Hay Little Bit shows up big in Merrillville Stakes
Hay Little Bit and jockey Andres Ulloa had a lot of horsepower to dish out in the stretch run in the 24th running of the $100,000-added Merrillville Stakes, taking home the top spot Wednesday, Sept. 12 at Indiana Grand. Although she’s been close in several stakes, including a second place finish in the 2017 Merrillville Stakes, the victory was the first stakes win for the six-year-old Indiana sired mare.
Hay Little Bit came into the race with a tall task, drawing the extreme outside post 11 in the six furlong race. With little early speed, Ulloa had no choice but to move over behind the pack in the early stages as Ever Wonder and Santo Sanjur and Carmalley Chrome and Rodney Prescott moved out to challenge each other for the lead. Whistle Stop and Marcelino Pedroza also showed early speed to stay close with a plan of attack later in the race.
Around the turn, the field began to bunch up and fan out across the track hoping to catch the leader as Whistle Stop took over at the head of the lane.

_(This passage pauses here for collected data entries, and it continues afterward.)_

formula	space group	system	functional	remark	result	lab value
KFe2As2	I4/mmm	-	PBE	-	density of states within about 0.2 eV of the Fermi level 0.828 states/eV per atom; spin polarisation near the Fermi level -63.20 %; largest spin moment on one atom 0.986 μB	-
TmMn2GeC	Cmcm	-	PBE	-	lattice constant a 3.684 Å; lattice constant b 10.69 Å; lattice constant c 7.116 Å	-
ordered Ge0.6Si0.4	R3m	ε_biax = -0.8% in the (0001) plane	LDA	doubtful	mean electron mass 0.25 m_e	-
Ag3Cd3Sn2	Pmm2	-	PET-OMAD-S (machine-learned potential)	doubtful: it relaxed to a cell whose proportions differ from the given one's by over 8%	volume 20.4 Å³/atom	-
PbSnI4	-	sheet	PBEsol	-	ionization energy 6.12 eV	-
LuFePt	Imma	-	r2SCAN	-	density of states within about 0.2 eV of the Fermi level 0.550 states/eV per atom; spin polarisation near the Fermi level -28.80 %; largest spin moment on one atom 2.834 μB	-
Co6ZnGeC2	P4/mmm	ε_biax = +1.6% in the (001) plane	LDA	-	lattice constant a 3.707 Å; lattice constant c 7.248 Å; density 8.597 g/cm³; mean distance to the nearest neighbour 1.978 Å; shortest distance from C to its first shell of neighbours 1.787 Å; longest distance from C to its first shell of neighbours 1.857 Å	-
LaTaO4	P2/c	-	PET-OMat-S (machine-learned potential)	-	lowest optical phonon at the zone centre (negative if imaginary) 96.78 cm⁻¹	-
ZrVP	Pnma	ε_biax = -1.5% in the (100) plane	SevenNet-l3i5 (machine-learned potential)	-	volume 15.2 Å³/atom	unstrained ZrVP (Pnma): volume = 15.39 Å³/atom (diffraction)
NaBiZr2O6	R3	-	LDA	-	theoretical band gap 3.20 eV	-
ordered Sn0.5625Si0.4375	Cmm2	-	PBEsol	-	volume 27.6 Å³/atom	-
TiMoN	C2	-	PET-OMat-S (machine-learned potential)	-	volume 12.3 Å³/atom	-
ordered Sn0.125Si0.375Ge0.5	Cm	ε_biax = +1.5% in the (100) plane	PBEsol	-	theoretical band gap 0.00 eV	-
AlBP2	P-6m2	-	PBE+D3(BJ)	doubtful	lowest optical phonon at the zone centre (negative if imaginary) -269.0 cm⁻¹	-
anatase HfO2	-	ε_biax = -0.5% in the (001) plane	MACE-MPA-0+D3(BJ) (machine-learned potential)	-	volume 14.0 Å³/atom	unstrained HfO2 (P21/c): volume = 11.53 Å³/atom (diffraction)
Al4P2AsSb	Cm	-	LDA	-	theoretical smallest direct gap 0.848 eV	-
CaGaN	P4/nmm	ε_biax = -1.6% in the (001) plane	LDA	-	volume 14.7 Å³/atom	unstrained CaGaN (P4/nmm): volume = 16.05 Å³/atom (diffraction)
zinc-blende GaN	-	-	PBE	-	lattice constant a 4.549 Å; density 5.908 g/cm³; mean distance to the nearest neighbour 1.970 Å	a = 4.52 Å (cubic, 300 K), density = 6.095 g/cm³ (zincblende)
ordered Ge0.5Si0.5O2	P6_3	P = 6 GPa	PBE0@PBE	-	theoretical band gap 7.11 eV	-
ZrW2N3	I4/mmm	using the ZrTi2N3 cell parameters	PBE	-	density of states within about 0.2 eV of the Fermi level 0.507 states/eV per atom	-
Ru3Rh2Al5	P4/mmm	ε_biax = -2% in the (100) plane	PBE	doubtful: it includes the strain energy of another functional's geometry	energy relative to the unstrained cell 26.51 meV/atom	-
wurtzite BN	-	+3% uniaxial deformation along [0001], cell otherwise fixed	non-SCC DFTB (tight binding)	-	theoretical band gap 7.38 eV	unstrained BN (hexagonal, P63/mmc): band gap = 6.0 eV (direct)
Sc5SbSe9	-	atomically thin sheet	PET-OMAD-S (machine-learned potential)	-	energy of formation -1.42 eV/atom	-
Mo3SnS8	P-6m2	ε_biax = +1% in the (0001) plane	r²SCAN+D3(BJ)	-	strain normal to the (0001) plane -0.348 %	-
ScNbSi2	Amm2	-	PET-OMat-S (machine-learned potential)	-	bulk modulus 111 GPa	-
HfSeTe	P2/m	-2.4% [100] uniaxial strain	PBE+D3(BJ)	-	longest distance from Te to its first shell of neighbours 2.863 Å; mean transverse strain 0.220 %	-
Pb3HfTi2O9	P4mm	-	LAK	doubtful: it includes the strain energy of another functional's geometry	energy of formation -2.76 eV/atom	-
CdSrNF	R3m	-	SevenNet-0 (machine-learned potential)	doubtful: it relaxed to a cell whose proportions differ from the given one's by over 8%	bulk modulus 33 GPa	-
Ba3Re2MnO9	P6_3/mmc	-	r2SCAN	-	net moment 0.00 μB/atom	-
Li2Co3Ni3C2	P-4m2	-	PET-OMat-S (machine-learned potential)	-	lowest optical phonon at the zone centre (negative if imaginary) 104.0 cm⁻¹	-
MnRh2Lu	Fm-3m	-	PBEsol	-	net moment 1.10 μB/atom	-
hcp Ta	P63/mmc	-	PBEsol	-	density of states within about 0.2 eV of the Fermi level 1.234 states/eV per atom; mean Fermi velocity 5.168 10⁵ m/s	-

DFT results

N at the Se position (6-fold site) in Ti3Se4 [P6_3/m, hexagonal] (1-in-16 replacement) was studied in BEEF-vdW (remark: doubtful: it includes the strain energy of another functional's geometry), where its ΔE_sub equals 0.67 eV. Mg at the Cd position in chalcopyrite CdSnAs2 [I-42d, tetragonal] (1-in-8 replacement) was studied in r2SCAN, where its ΔE_sub equals -0.86 eV. Within PET-OMat-S (machine-learned potential), Br at the S position (site 2 of 4) in ZrSn3S6Te2 [Cm, monoclinic] (1-in-12 replacement) is found to have a ΔE_sub of -0.60 eV. Tl substituting for In (9-fold site) in La3NiIn5 [P31m] (1 in 15) was studied in HSE06, where its ΔE_sub equals 0.22 eV. Ge at the Ga position in Sc4Pd2CuGa [R-3m, rhombohedral] (1-in-4 replacement) was studied in PET-MAD-S 1.6 (machine-learned potential), where its ΔE_sub equals -0.25 eV. Within rSCAN, Be at the Cd position in chalcopyrite CdSiAs2 [I-42d, tetragonal] (1-in-8 replacement) (remark: doubtful: it includes the strain energy of another functional's geometry) is found to have a ΔE_sub of 0.30 eV. Ni at the Co position in CsCl-type CoAl (1-in-16 replacement) was studied in PET-OMat-S (machine-learned potential), where its ΔE_sub equals 0.04 eV. Within PBEsol, Ga at the Sn position (site 2 of 2) in MgSn4Se5 [C2/m, monoclinic] (1-in-12 replacement) is found to have a ΔE_sub of 0.38 eV. Pt substituting for Pd in PdAuAgIn [I-4m2] (1 in 8) was studied in r2SCAN, where its ΔE_sub equals 0.23 eV. P substituting for S (site 4 of 6) in ZrSn3S6Se2 [P3m1] (1 in 18) was studied in HSE06+D3(BJ), where its ΔE_sub equals 2.46 eV. Al substituting for Zn (6-fold site) in SrZn2 [P63/mmc] (1 in 24) was studied in MACE-MPA-0 (machine-learned potential), where its ΔE_sub equals -0.16 eV. Within rev-vdW-DF2, Ta at the Hf position (site 1 of 2) in Hf2TiNbSi8 [Pm, monoclinic] (1-in-4 replacement) (remark: doubtful: it includes the strain energy of another functional's geometry) is found to have a ΔE_sub of 1.12 eV. Bi substituting for Se in MgZn5S5Se [P3m1] (1 in 4) was studied in MACE-MPA-0 (machine-learned potential), where its ΔE_sub equals 2.66 eV. Within HSE06, Lu at the Bi position in Bi2O2Te [I4/mmm, tetragonal] (1-in-10 replacement) (remark: doubtful: it includes the strain energy of another functional's geometry) is found to have a ΔE_sub of -5.50 eV. Within rMS-RPBEl, Ge substituting for O (4-fold site) in In2Si2O7 [Fd-3m] (1 in 28) (remark: doubtful: it includes the strain energy of another functional's geometry) is found to have a ΔE_sub of 7.87 eV. Within r2SCAN+D3(BJ), F at the O position in LaTiO3 [R-3c, rhombohedral] (1-in-18 replacement) is found to have a ΔE_sub of 1.33 eV. Within HSE06, K substituting for Sr (site 2 of 2) in Sr2CuSi [R3m] (1 in 26) is found to have a ΔE_sub of 1.03 eV. Within r2SCAN, Sc at the Hf position in HfTiGa2 [P4/mmm, tetragonal] (1-in-8 replacement) is found to have a ΔE_sub of -0.19 eV. Ti at the Sc position in ScTe2 [C2/m, monoclinic] (1-in-10 replacement) was studied in r2SCAN+SOC (remark: doubtful: it includes the strain energy of another functional's geometry), where its ΔE_sub equals 1.33 eV. Within HSE06, Ir at the Co position in CoPt3 [I4/mmm, tetragonal] (1-in-8 replacement) (remark: doubtful) is found to have a ΔE_sub of 0.88 eV. Within SCAN+rVV10, Cl at the Se position in PbSe2 [Pa-3, cubic] (1-in-16 replacement) (remark: doubtful: it includes the strain energy of another functional's geometry) is found to have a ΔE_sub of -0.99 eV. Sn at the vanadium position in TiVMo6 [P4/mmm, tetragonal] (1-in-4 replacement) was studied in r2SCAN, where its ΔE_sub equals 1.41 eV. Au at the Ru position in Ru2FeAl [R-3m, rhombohedral] (1-in-16 replacement) was studied in PET-OMat-S (machine-learned potential), where its ΔE_sub equals 0.40 eV. Cu substituting for Au in In2Au2Sn [P-3m1] (1 in 12) was studied in HSE06 (remark: doubtful: it includes the strain energy of another functional's geometry), where its ΔE_sub equals 0.56 eV. Within r2SCAN, Pb substituting for In (next to 1 As and 3 P) in In2GaP2As [Cm] (1 in 12) is found to have a ΔE_sub of 1.69 eV. Sb at the Te position (next to 1 Nb and 2 W) in NbW2MoTe8 [Pmm2, orthorhombic] (1-in-16 replacement) was studied in r2SCAN+rVV10, where its ΔE_sub equals 1.18 eV. Sb at the Zr position in Pb3Zr2TiO9 [Amm2, orthorhombic] (1-in-4 replacement) was studied in HSE06, where its ΔE_sub equals 8.08 eV. Bi at the Ta position (site 2 of 2) in Ta2WMoN4 [P2/m, monoclinic] (1-in-8 replacement) was studied in PBEsol, where its ΔE_sub equals 7.12 eV. Se substituting for Te in Cd3ZnS3Te [R3m] (1 in 4) was studied in PET-OMAD-S+D3(BJ) (machine-learned potential), where its ΔE_sub equals -0.67 eV. Within HSE06, Ru at the Si position in SiC2N4 [Pn-3m, cubic] (1-in-8 replacement) is found to have a ΔE_sub of 6.35 eV. Within r2SCAN, Pt at the Au position in Zr4AuSnC2 [P-6m2, hexagonal] (1-in-4 replacement) is found to have a ΔE_sub of -0.50 eV. Within r2SCAN, Te at the Sb position in SrMn2Sb2 [P-3m1, trigonal] (1-in-12 replacement) is found to have a ΔE_sub of -0.07 eV.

Computed values

Formula & Case & Method & Remark & Result \\
\hline
Ru(10$\bar{1}$1) with adsorbed SiHSiH & - & r2SCAN+rVV10//rev-vdW-DF2 & the same calculation in rev-vdW-DF2 missed its lab check; an adsorbate has partly split & formation energy referenced to gas-phase SiH$_4$ and H$_2$ -5.16 eV \\
(2×1) phase of H-capped Si(001) & reaction SiH3CH3(g) + H* → SiH2CH3* + H2(g) (exchange with a surface group; the two bonds swap partners) at a surface Ge atom next to Si, 2.36 nm² supercell & r2SCAN+rVV10 & its k-points omit Γ, so the gap may be too wide & E$_{HOMO}$ − E$_{vac}$ of the slab before the reaction step -5.38 eV; pre-reaction slab LUMO (vs. vacuum) -3.40 eV; E$_{HOMO}$ − E$_{vac}$ of the slab after the reaction step with any gaseous product removed -5.27 eV \\
carbon atom adsorbed on the (110) surface of tungsten & most favorable site, 1.8 C atoms nm⁻² & rev-vdW-DF2 & this method missed its lab check on pure metals & ΔE$_{ads}$(C) vs. CH$_4$(g) − 2 H$_2$(g) (< 0 exothermic) 0.85 eV \\
reaction Sc(acac)* + H* → Sc* + Hacac* on Sc/Si-terminated ScSi(010) (axes c < a < b) & Hacac: acetylacetone (enol), acac: acetylacetonate & optB88-vdW//rev-vdW-DF2 & the same calculation in rev-vdW-DF2 missed its lab check; the program warned about an electronic state; the saddle is only one stage's, and another may be higher; DFT didn't follow the whole path & energy barrier measured from the isolated adsorbed reactants 3.34 eV \\
Al_In near the a-Al$_2$O$_3$/a-In$_3$GaZn$_2$O$_8$ interface & 0.1 Å from interface 1 on the amorphous Al$_2$O$_3$ side & hybrid DFT (HSE06) & one site in one model; shallow levels aren't counted & stable charge state at the a-In$_3$GaZn$_2$O$_8$ VBM 2 e; stable charge state at the CBM of amorphous In$_3$GaZn$_2$O$_8$ 0.00 e \\
O-terminated TiN(111) (1 ML of O on the sites of the next N layer, with H on one third of the O atoms) & intact adsorbed HfBr4, adsorption density 1.08 nm⁻² & r2SCAN on r2SCAN+rVV10 geometries & an idealized termination & Φ_(surface+adsorbate) 5.55 eV \\
amorphous InGaZnO$_4$ with a low mass density of 5.53 g cm⁻³ & Ga atom (neighbours O at 1.83, 1.83, 1.85 and 1.88 Å; nearest metal Zn at 3.06 Å; 3.59 Å from the defect) at interstitial H (charge 0; as H on metal; nearest metals Zn at 1.7 Å, Zn at 1.8 Å, Ga at 3.1 Å, Zn at 3.4 Å and Ga at 3.6 Å) & DFT (r2SCAN) & a learned potential made the glass; the structure isn't a minimum in HSE06; this method's Ga and In couplings were 30 to 70% too small in two measured radicals; the isotropic part lacks core polarization; this form is never the stable one in HSE06 & isotropic hyperfine parameter for ⁶⁹Ga -49.4 MHz; ⁶⁹Ga principal hyperfine coupling (smallest in magnitude) -48.6 MHz; ⁶⁹Ga hyperfine coupling A$_{yy}$ (intermediate-magnitude principal value) -49.1 MHz; principal ⁶⁹Ga HFCC (largest in magnitude) -50.4 MHz \\
SiH$_4$/Si(100)-(2×1)-F (one F bonded to each dimer atom) & undissociated, 0.85 molecules/nm² & RPBE-D3//r2SCAN+rVV10 & not checked against measurements & adsorption energy E$_{ads}$ (negative = exothermic) -0.16 eV \\
the aqueous equilibrium [MnF(H2O)5]⁺ + F⁻ ⇌ [MnF2(H2O)4] + H2O & - & ωB97M-V/SMD//B3LYP-D4 with 12 explicit outer waters & this method missed its lab check; the method's mean absolute error on like measurements is 1.8 log units & log K for binding at 25 °C 0.6; ΔG° of reaction at 25 °C -3.6 kJ mol⁻¹ \\
H-saturated 4H-SiC(0001) with single-bilayer steps & reaction SiH2(g) + H* → SiH3* (insertion in a surface bond) at a surface C atom at a step's edge, 2.62 nm² surface cell & r2SCAN+rVV10 & - & difference in zero-point energy between the transition state and the adsorbed state -0.03 eV \\
CHCHC adspecies on the Al termination of CuAl$_2$(001) (theta phase) & - & rev-vdW-DF2 & - & net charge of the adsorbed species by Bader analysis -2.75 e; ΔΦ$_{ads}$ at an area of 1.46 nm² per adsorbate 0.10 eV; highest harmonic wavenumber of the adsorbate 3002 cm^-1 \\
Al at the Σ13 (320)[001] symmetric tilt grain boundary in fcc Cu & substituting on the most open Cu site, one solute atom per 0.69 nm² & DFT (r2SCAN) & this method missed its lab check & segregation energy relative to a substitutional site in bulk Cu (negative = favorable segregation) -0.21 eV \\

{"compound": "Tl2Li2SSe3", "space_group": "C2, monoclinic", "method": "r²SCAN", "m_e* [m₀]": 0.23}
{"compound": "IrO2", "space_group": "P42/mnm, tetragonal", "method": "HISS+SOC", "calculated band gap [eV]": 0.00, "measured": "band gap 0 eV (rutile, metallic, no gap)"}
{"compound": "Pt3Ni4Co2", "space_group": "C2/m, monoclinic", "method": "r²SCAN", "V/N [Å³ per atom]": 12.5}
{"compound": "Cd4SSeTe2", "space_group": "P3m1, trigonal", "method": "GGA-PBEsol", "lowest zone-centre optic mode frequency (negative when imaginary) [1/cm]": 23.11}
{"compound": "AuGeAs2", "space_group": "C2/m", "method": "GGA-PBEsol", "lowest zone-centre optic mode frequency (negative when imaginary) [1/cm]": 53.68}
{"compound": "Au2ScLuO6", "space_group": "P2/m, monoclinic", "method": "GGA-PBEsol", "calculated minimum direct band gap [eV]": 0.654}
{"compound": "BiSeBr", "space_group": "P21/m, monoclinic", "system": "+3.38% shear deformation between [010] and [100]", "method": "PBEsol+D3(BJ)", "calculated band gap [eV]": 1.12, "measured": "unstrained BiSeBr (Pnma): optical gap 1.5 eV (light polarised E parallel to c)"}
{"compound": "LaNa2CsBr6", "space_group": "R3, rhombohedral", "method": "PET-OMat-S (machine-learned potential)", "remark": "without LO-TO splitting", "ω_max(Γ) [1/cm]": 166}
{"compound": "Al4Ag", "space_group": "R-3m, rhombohedral", "system": "ε_[11-20] = -1%, uniaxial", "method": "r²SCAN", "lowest zone-centre optic mode frequency (negative when imaginary) [1/cm]": 73.33}
{"compound": "CuSrSeF", "space_group": "P4/nmm, tetragonal", "system": "ε_[110] = -2%, uniaxial", "method": "HSE", "remark": "without LO-TO splitting", "ω_max(Γ) [1/cm]": 310}
{"compound": "CsNO2", "space_group": "Imm2", "method": "SevenNet-0 (machine-learned potential)", "remark": "doubtful: the cell is unstable against strain in DFT", "modulus of rigidity (Hill average) [GPa]": 4.39, "Young's modulus E in the Hill approximation [GPa]": 11.99, "ν (Hill average)": 0.367, "aggregate compressional wave velocity V_P [km s⁻¹]": 2.706, "v_t (polycrystal) [km s⁻¹]": 1.242, "Debye temperature from elastic constants [K]": 140.4}
{"compound": "ZnAgRbS2", "space_group": "C2/c, monoclinic", "method": "HSE", "calculated minimum direct band gap [eV]": 2.202, "measured": "ZnAgRbS2 (alloy, I4/mmm): band gap 2.05 eV (UV-vis diffuse reflectance)"}
{"compound": "LuYO3", "space_group": "P2/m", "method": "GGA-PBEsol", "E_form [eV/atom]": -3.57}
{"compound": "AlIn3P2Sb2", "space_group": "Pmm2, orthorhombic", "method": "SCAN0", "calculated minimum direct band gap [eV]": 1.564}
{"compound": "RbTaOIBr3", "space_group": "P1", "method": "r2SCAN+D3(BJ)", "calculated band gap [eV]": 1.60}
{"compound": "RbCsHOCl", "space_group": "P1, triclinic", "method": "GAM", "remark": "without LO-TO splitting", "ω_max(Γ) [1/cm]": 3866}
{"compound": "Mg6GeO8", "space_group": "Fm-3m, cubic", "system": "ε_biax = -1.5% in the (001) plane", "method": "r²SCAN", "lowest zone-centre optic mode frequency (negative when imaginary) [1/cm]": 217.0, "average lattice thermal conductivity at 300 K [W m-1 K-1]": 18.02, "κ_L (⊥ c, 300 K) [W m-1 K-1]": 18.75, "phonon thermal conductivity along the c-axis at 300 K [W m-1 K-1]": 16.57, "orientation-averaged phonon thermal conductivity at 300 K for isotopically pure material [W m-1 K-1]": 18.62}
{"compound": "Al3Ga2O8", "space_group": "C2/m, monoclinic", "system": "ε_biax = +2% in the (010) plane", "method": "HSE", "density of electronic states g(E) within roughly 0.4 eV on either side of the Fermi level [states/eV per atom]": 0.308, "strain energy [meV atom⁻¹]": 8.815, "average in-plane stress (tensile positive) [GPa]": 7.004}
{"compound": "Pb3Cd2S2Se3", "space_group": "R3m", "method": "PET-OMat-S (machine-learned potential)", "V/N [Å³ per atom]": 26.2}
{"compound": "CuPtScMg", "space_group": "F-43m, cubic", "method": "optPBE-vdW", "density of electronic states g(E) within roughly 0.2 eV on either side of the Fermi level [states/eV per atom]": 0.626, "Fermi velocity averaged over the Fermi surface [10⁵ m/s]": 5.728}
{"compound": "BiAgFr2Br5Cl", "space_group": "I4mm, tetragonal", "method": "GAM", "m_e* [m₀]": 0.32}
{"compound": "Sn2In3", "space_group": "P-3m1, trigonal", "method": "r²SCAN", "remark": "without LO-TO splitting", "ω_max(Γ) [1/cm]": 122}
{"compound": "InHfSc2C", "space_group": "P4/mmm, tetragonal", "method": "HISS+SOC", "calculated band gap [eV]": 0.00}
{"compound": "hexagonal Na3Sb", "space_group": "P63/mmc", "method": "GGA-PBEsol", "lowest zone-centre optic mode frequency (negative when imaginary) [1/cm]": 46.10}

Sweet N Wicked and Perry Ouzts moved up on the outside and it appeared to be anyone’s race. As the focus turned toward Whistle Stop and Sweet N Wicked, Ulloa began to shoot up the inside, passing two walls of horses along the rail and using a late surge to move past the leaders, scoring the win by three-quarters of a length over Whistle Stop. Sweet N Wicked rounded out the trifecta in the sprint clocked in 1:09.87.
“I saw the rail was clear and started asking her to move,” said Ulloa. “She passed through and never stopped. She has a big heart.”
Hay Little Bit surprised the betting public, paying $28.20, $10.60 and $6.40 across the board. No one was more surprised than her connections who brought the excitement level up a few notches on their way to the winner’s circle.
“She (Hay Little Bit) hates the inside, and when I saw Andy (Ulloa) move her up the rail, I thought ‘oh no’ but she kept going,” said trainer Barbara McBride. “That is unusual for her. She doesn’t like to be around other horses and she likes the outside. We couldn’t believe it.”
Hay Little Bit earned her seventh win in her 36th outing. She has been with the McBride barn for the past four years, but her time in the barn has not been without its challenges.
“She is difficult to deal with and is mean,” said McBride. “She is difficult to saddle, she’s difficult in the barn and she’s difficult on the track. She likes to kick, so we don’t have a gate on her stall, we keep a webbing up. Wendy (Zimmer) gets along with her the best and brings her up to the paddock and my son, Jason, can work with her pretty well too. Andy (Ulloa) gets along with her too. He comes to the barn every morning and gets on her. She dictates what she does. If she wants to jog, then she jogs. If she wants to gallop, then he will gallop her. I just try to stay out of her way.”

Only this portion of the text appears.